Given the team’s monstrous free fall in the standings, there isn’t much need for a lot of game detail in these nightly Phillies obituaries.
But we are required to point out the final result.
Even ugly ones.
The Phillies were beaten again on Friday night. Their 10-2 loss to the Atlanta Braves was their ninth straight defeat and it ensured the grim reality of a sixth straight losing season.
That seemed unthinkable back on Aug. 7 when the Phillies beat Zack Greinke and the Arizona Diamondbacks to go 15 games over .500 and 1½ games up on then second-place Atlanta in the NL East.
Since then the Braves have gone 29-21 to blow past the Phillies and win the division.
MLB
Over the same span, the Phillies have gone 14-33, including 6-20 in September. Only the Baltimore Orioles have a worse record over that span at 12-34. The Orioles have the worst record in the majors. They entered Friday 60½ games back in the American League East.
The Phillies have been outscored 70-21 over the last nine games.
Wise guy
A writer from Atlanta walked into the press box a little after 3 in the afternoon, put his computer bag down and said, “Remember when this was supposed to be a big series?”
Yeah, we do.
Not long ago, the Phillies pointed to the fact that they could still win the division because seven of their final 11 games were against the Braves.

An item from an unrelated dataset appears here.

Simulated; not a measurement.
{"formula": "C30H40FeN2S6", "space_group": "P-1", "property": "relaxed structure and formation energy", "method": {"name": "r²SCAN+rVV10", "program": "dft", "known_error": "On molecular and organic crystals with hydrogen in our tests, none with a Hubbard U, it put 14 formation energies 0.1 eV per atom below their measured enthalpies, and made volumes 5% too small, on average. Its competing phases and elements may have used any of our builds. Put on one zero, their energies agreed within 0.13 meV per atom in nine of ten, but about one magnetic run in fifty ended in another state."}, "notes": ["The hull is built from a list of measured and predicted phases of these elements, in the same method. Most of those were relaxed by a learned potential and then loosely by DFT, which in a few left the potential's cell as it was.", "In our tests the cohesive energies of 22 transition metals missed by 0.4 eV per atom on average, and a compound carries its elements' errors in proportion.", "The formation energy leaves out zero-point energy, which matters with so much hydrogen.", "The cohesive energy is relative to free atoms, and not to free molecules.", "An organic compound can lie far above the hull and still keep, since its bonds change only over high barriers.", "The groups are judged by their atoms' distances, and leave out bonds to metals.", "A label such as H1 counts that element's sites, in the structure's order.", "Our list of phases has no other structure of this formula, so none was compared.", "Without a U, the gap in r²SCAN+rVV10 of a compound with moments on an open d shell can be several times too narrow.", "r²SCAN+rVV10 can choose the wrong magnetic order, or give one to a crystal that really has none."], "caution": "Some of these results are doubtful; see the notes after them.", "values": {"formation_energy_eV_per_atom": -0.074, "energy_above_hull_meV_per_atom": 134, "cohesive_energy_eV_per_atom": 4.6, "band_gap_eV": 0.34, "gap_is_direct": true, "least_direct_gap_eV": 0.34, "density_g_per_cm3": 1.45, "volume_Å3_per_atom": 9.8, "magnetic_order": "ferrimagnetic", "kind_of_order_is_decided_in_this_method": false, "net_moment_μB_per_formula_unit": 0.0, "covalent_groups_of_non_metals_per_formula_unit": {"C10H10N2S6": 1, "C10H15": 2}, "dimensions_of_bonding": 0, "is_polar": false, "nearest_neighbours_Å": {"H–C": 1.09, "N–C": 1.36, "C–C": 1.4, "C–S": 1.66, "Fe–C": 2.05}, "neighbours": {"N": "3 C (1 at 1.36, 1 at 1.39 and 1 at 1.46 Å)", "H1, H2, H3, H4, H5, H6, H7, H8, H9, H10, H11, H12, H13, H14, H15, H16, H17, H18, H19 and H20": "1 C at 1.09 to 1.10 Å", "Fe": "10 C at 2.05 to 2.13 Å", "C1, C2, C7, C8, C9 and C13": "3 H at 1.09 to 1.10 Å and 1 C at 1.49 to 1.52 Å", "C3, C4, C5, C6 and C10": "3 C at 1.43 to 1.49 Å and 1 Fe at 2.05 to 2.13 Å", "C11": "1 N at 1.36 Å and 2 S at 1.66 and 1.74 Å", "C12": "2 H at 1.09 Å (109° apart), 1 N at 1.46 Å and 1 C at 1.52 Å (N–C–C 111°)", "C14": "2 C at 1.40 and 1.42 Å (126° apart) and 1 S at 1.75 Å", "C15": "1 N at 1.39 Å, 1 C at 1.42 Å (N–C–C 111°) and 1 S at 1.68 Å", "S1 and S3": "1 C at 1.66 to 1.68 Å", "S2": "2 C at 1.74 and 1.75 Å (92° apart)"}, "lowest_mixture_of_other_formulas": [{"formula": "CH4", "space_group": "I-43m", "share_of_atoms": 0.506, "formation_energy_eV_per_atom": -0.258, "structure_is_from": "the Materials Project"}, {"formula": "C", "share_of_atoms": 0.279}, {"formula": "(NH4)2S5", "space_group": "P2_1/c", "share_of_atoms": 0.152, "formation_energy_eV_per_atom": -0.3, "structure_is_from": "the Materials Project"}, {"formula": "NH4FeS2", "space_group": "C2/m", "share_of_atoms": 0.041, "formation_energy_eV_per_atom": -0.474, "structure_is_from": "our own calculations"}, {"formula": "FeS2", "space_group": "Pnnm", "share_of_atoms": 0.023, "formation_energy_eV_per_atom": -0.57, "structure_is_from": "the Materials Project"}], "energy_above_that_mixture_meV_per_atom": 134}, "structure": {"cell": {"a": 9.047, "b": 9.634, "c": 10.457, "alpha": 76.23, "beta": 64.68, "gamma": 71.01}, "sites": [["N", "2i", 0.3847, 0.3987, 0.312], ["H", "2i", 0.0015, 0.2498, 0.1952], ["H", "2i", 0.0472, 0.2558, 0.6912], ["H", "2i", 0.0956, 0.3159, 0.0135], ["H", "2i", 0.1123, 0.323, 0.7972], ["H", "2i", 0.0788, 0.584, 0.2245], ["H", "2i", 0.1065, 0.5868, 0.8798], ["H", "2i", 0.1001, 0.5303, 0.5228], ["H", "2i", 0.0957, 0.8973, 0.3003], ["H", "2i", 0.1792, 0.8786, 0.6539], ["H", "2i", 0.2065, 0.5473, 0.6242], ["H", "2i", 0.2437, 0.6434, 0.451], ["H", "2i", 0.2153, 0.023, 0.1885], ["H", "2i", 0.2566, 0.0255, 0.6523], ["H", "2i", 0.3172, 0.8348, 0.2149], ["H", "2i", 0.3377, 0.3055, 0.5198], ["H", "2i", 0.3501, 0.1188, 0.7856], ["H", "2i", 0.3563, 0.1024, 0.9553], ["H", "2i", 0.3902, 0.8468, 0.6361], ["H", "2i", 0.4831, 0.4177, 0.4509], ["H", "2i", 0.5046, 0.9775, 0.8322], ["Fe", "1a", 0, 0, 0], ["C", "2i", -0.0035, 0.694, 0.2115], ["C", "2i", 0.0234, 0.6977, 0.9008], ["C", "2i", 0.0904, 0.7825, 0.0824], ["C", "2i", 0.1058, 0.7817, 0.9408], ["C", "2i", 0.1841, 0.8797, 0.0775], ["C", "2i", 0.2092, 0.8778, 0.8472], ["C", "2i", 0.2194, 0.5407, 0.5171], ["C", "2i", 0.2034, 0.911, 0.2015], ["C", "2i", 0.26, 0.9091, 0.6898], ["C", "2i", 0.2584, 0.9389, 0.931], ["C", "2i", 0.3119, 0.3115, 0.2851], ["C", "2i", 0.3632, 0.409, 0.4567], ["C", "2i", 0.3721, 0.0401, 0.8739], ["C", "2i", 0.4642, 0.4645, 0.0681], ["C", "2i", 0.473, 0.4847, 0.1942], ["S", "2i", 0.2023, 0.1946, 0.4002], ["S", "2i", 0.349, 0.3356, 0.1044], ["S", "2i", 0.4252, 0.4042, 0.7936]], "relaxed_in": "r²SCAN+rVV10", "before_relaxation": {"source": "a measured one from the Crystallography Open Database", "space_group": "P-1", "cell": {"a": 9.338, "b": 9.693, "c": 10.498, "alpha": 76.99, "beta": 64.92, "gamma": 70.85}, "sites": [["N", "2i", 0.386, 0.3978, 0.3099], ["H", "2i", 0.01, 0.2525, 0.173], ["H", "2i", 0.0227, 0.2485, 0.7072], ["H", "2i", 0.0788, 0.316, 0.0105], ["H", "2i", 0.0828, 0.3155, 0.796], ["H", "2i", 0.0884, 0.6031, 0.2209], ["H", "2i", 0.0957, 0.5997, 0.8834], ["H", "2i", 0.1202, 0.5235, 0.5191], ["H", "2i", 0.1232, 0.9139, 0.2721], ["H", "2i", 0.1569, 0.8849, 0.6659], ["H", "2i", 0.2076, 0.5381, 0.6158], ["H", "2i", 0.2426, 0.6265, 0.462], ["H", "2i", 0.2459, 0.0084, 0.1635], ["H", "2i", 0.2489, 0.0034, 0.6534], ["H", "2i", 0.3145, 0.8361, 0.1995], ["H", "2i", 0.3422, 0.3141, 0.5139], ["H", "2i", 0.3429, 0.1023, 0.7772], ["H", "2i", 0.3429, 0.1023, 0.9296], ["H", "2i", 0.3477, 0.8343, 0.6395], ["H", "2i", 0.4646, 0.4174, 0.456], ["H", "2i", 0.4799, 0.9831, 0.8265], ["Fe", "1a", 0, 0, 0], ["C", "2i", 0.0129, 0.6988, 0.2106], ["C", "2i", 0.0201, 0.6963, 0.9075], ["C", "2i", 0.0987, 0.7871, 0.0781], ["C", "2i", 0.1015, 0.7844, 0.942], ["C", "2i", 0.1933, 0.8817, 0.0651], ["C", "2i", 0.1996, 0.8771, 0.8432], ["C", "2i", 0.2208, 0.535, 0.5187], ["C", "2i", 0.2217, 0.9127, 0.1856], ["C", "2i", 0.242, 0.9021, 0.687], ["C", "2i", 0.2557, 0.9376, 0.9204], ["C", "2i", 0.3142, 0.3139, 0.2808], ["C", "2i", 0.3632, 0.4063, 0.4555], ["C", "2i", 0.3649, 0.0403, 0.858], ["C", "2i", 0.4647, 0.4645, 0.0675], ["C", "2i", 0.4734, 0.4828, 0.1941], ["S", "2i", 0.2043, 0.2011, 0.3932], ["S", "2i", 0.3516, 0.3385, 0.1006], ["S", "2i", 0.4274, 0.4095, 0.79]]}}, "measured": ["Measured at 150 K: a = 9.338 Å, b = 9.693 Å, c = 10.498 Å, α = 76.99°, β = 64.92° and γ = 70.85° (Dalton transactions, 2013; COD 7024021). The relaxed volume is 4.3% smaller. In the measured cell, the relaxed fractional coordinates put every atom but H within 0.22 Å of its measured place, and every H within 0.44 Å. A measured place of H is often rough, above all where it was found with X-rays, which hardly see H and put it too near the atom that it is bonded to."], "notes_on_the_results": {"notes": ["DFT reaches this structure both by itself and after a learned potential has taken the relaxation's first steps. No distortion of lower symmetry was looked for, except any that an order of spins or orbitals brings, so the crystal may be unstable against one.", "The strongest bonds, judged by their lengths, form separate FeC₂₀H₃₀ and C₁₀H₁₀N₂S₆ groups, and the shortest contact between those is H–H at 2.24 Å. That joins two of one kind of part, and not parts of different kinds. Between atoms other than H it is C–C at 3.47 Å.", "The formation energy is relative to N₂ molecules, H₂ molecules, ferromagnetic bcc Fe, graphite and orthorhombic S₈.", "The FeS₂ in the mixture lies 7 meV per atom below its usual form, which is in space group Pa-3 (COD 7700358).", "The magnetic order is undecided, since the lowest states are too close to rank with confidence.", "The band gap is direct, at the zone-boundary point k = (0.5, 0, 0.5). Both edges of the gap belong to the spin of the negative moments. Here k is in the reciprocal axes of the conventional cell."]}, "run_times": {"relaxation_and_ground_state": ["The learned potential PET-OMat, first guess at the structure, which DFT may not use (79 atoms): 67 s on 4 vCPUs (AMD EPYC).", "r²SCAN+rVV10 single point, 25 runs: from 6 s (79 atoms, 18 k-points, light settings) to 2.6 min (79 atoms, 4×4×4 k-mesh, spin-polarised) on 16 vCPUs, summing to 23 min.", "r²SCAN+rVV10 relaxation, 10 runs: from 22 s (79 atoms, 60 k-points, 2 steps) to 17 min (79 atoms, 36 k-points, spin-polarised, 15 steps) on 16 vCPUs, summing to 44 min.", "r²SCAN+rVV10 single point with band energies, 2 runs (79 atoms, 144 k-points, spin-polarised): 5.0 min (bands at 39 k-points) and 7.8 min (bands at 146 k-points) on 16 vCPUs (Intel Xeon).", "Together these used 21 vCPU-hours."]}}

The Phillies are 0-5 against Atlanta in the last eight days. They were eliminated from contention last weekend in Atlanta.
So much for the drama.
Actually, there is some remaining drama.
There are two games remaining. The Phillies can’t actually finish the season with 11 straight losses, can they?
Aaron Nola gets the ball Saturday night. And even though the Braves have won the division, they are still in full competitive mode as they try to lock down home-field advantage for the first round of the playoffs.
Terrible offense
The Phils were out-hit, 19-4. Two of their hits came in the ninth inning.
They struck out 14 times. They have reached double digits in strikeouts 77 times.
Kapler mum on meeting
Manager Gabe Kapler’s regular pregame session with reporters was pushed back about an hour because there was a big meeting upstairs.
Was the meeting a reaction to the team’s dreadful 0-8 road trip to Atlanta and Denver?
Was it about the collapse?
Who was in the meeting?
Was ownership there? Managing partner John Middleton, who can’t be liking any of this, was in the house for Friday night’s loss.
Kapler was pretty tight-lipped on the matter.
“Just normal, end-of-season meetings,” he said. “Nothing in particular.”
Who was there?
“We had a large group,” he said. “I'm not going to get too far into it. Just normal, end-of-year meetings. Anything else?”
Solid debut
One-hundred-sixty games into the season, Jerad Eickhoff made his first start. The right-hander, who had battled injury since spring training, struck out eight and walked none over 3 1/3 innings of two-run ball.
Kapler pulled Eickhoff after he allowed a couple of hard-hit balls, including a homer, in the fourth inning. It seemed to be a quick hook. Kapler made two pitching changes in the inning and both times heard boos on his way back to the dugout.